About Gray House
The Gray house was never home to me without a dog in it.
I grew up as Sharon Virginia “Ginny” Gray, and since toddlerhood, I had not known a life without dogs. My earliest memories always included my first dogs – Indiana “Indy” Ink, my doofy and loving tricolor Rough Collie, and Rona, my best friend, and first Norwegian Elkhound. They were with me for fourteen years, my constants, my rocks.
When we lost Indy and Rona – despite living on a 12-acre farm surrounded by horses, cats, birds, lizards, and rodents – no other pet could fill that space the way a dog could. So I convinced my mother to let us foster for a Norwegian Elkhound rescue. I would not realize just how valuable that time would be until many years later.
We fostered 15 dogs over the course of a couple years, all of which were my responsibility to care for and train. A combination of inspiration gained from watching Cesar Milan’s The Dog Whisperer, reading on modern training methods of the late 1990s and early 2000s, and some natural instinct, every dog – well-bred hunters, lazy and overweight old dogs, and even distrustful and aggressive dogs – went to their forever homes trained.
One of those dogs was, to be blunt, perfect.
Quiet, loving, respectful, trustful. His name was Einar. As a middle-aged dog, he was not the first on adopters’ lists, and after 6 months with not one inquiry for him, we chose to make him a true part of the family. On his birthday, Christmas Day, we signed the papers and he was ours.
He stayed with me through college, marrying my high school sweetheart and becoming a Houser, and finally moving to York, PA in the spring of 2014. For over 2 years, life was beautiful. And in October 2016, at 14 years old, Einar passed on from his life with me.

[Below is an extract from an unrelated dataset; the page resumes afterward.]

{"compound": "In2Te3", "space_group": "Imm2", "system": "+3% uniaxial strain along [001]", "method": "PET-OMAD-S (machine-learned potential)", "volume [Å³/atom]": 35.2, "experiment": "unstrained In2Te3 (F-43m): volume = 35.18 Å³/atom (diffraction)"}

I was devastated. Depression kept me up at night. The only light I could find was in my friends’ dogs, especially those who were having trouble with training them. I poured into training and used my abilities to help my friends’ dogs and to heal myself.
I was ready to adopt again
I was ready to adopt again, but I couldn’t bring myself to get an Elkhound so soon after Einar. So we looked from something quite different – a Doberman. We found Rictus, then known as Bruce, at a Boxer rescue and fell in love at our first meeting.
Rictus was a culture shock compared to the Elkhounds I had worked with, and again I poured into learning about the why behind my training success in the past. I gave myself context and honed my skills to not only train dogs but educate those training them.
I recognized that training dogs are nothing compared to learning how to train dogs. To train dogs, you must communicate with them, and this is where I realized so many owners miss the mark. I saw it in my friends and their dogs. They would ask me, “How did you get my dog to do that?” For a long time, I didn’t know what to say besides, “I trained him to.” Now I realized the answer was really, “I told him what to do and what not to do in a way he could understand.”
And so I decided to address both fronts as a way to help others. I founded Gray House Dog Training in order to give the knowledge of methods, techniques, and tools to dog owners so they can communicate with their dogs on a level their dogs can understand. That is my mission, to build the foundations of a Gray House in every dog owner’s home and make every dog a loving member of their family.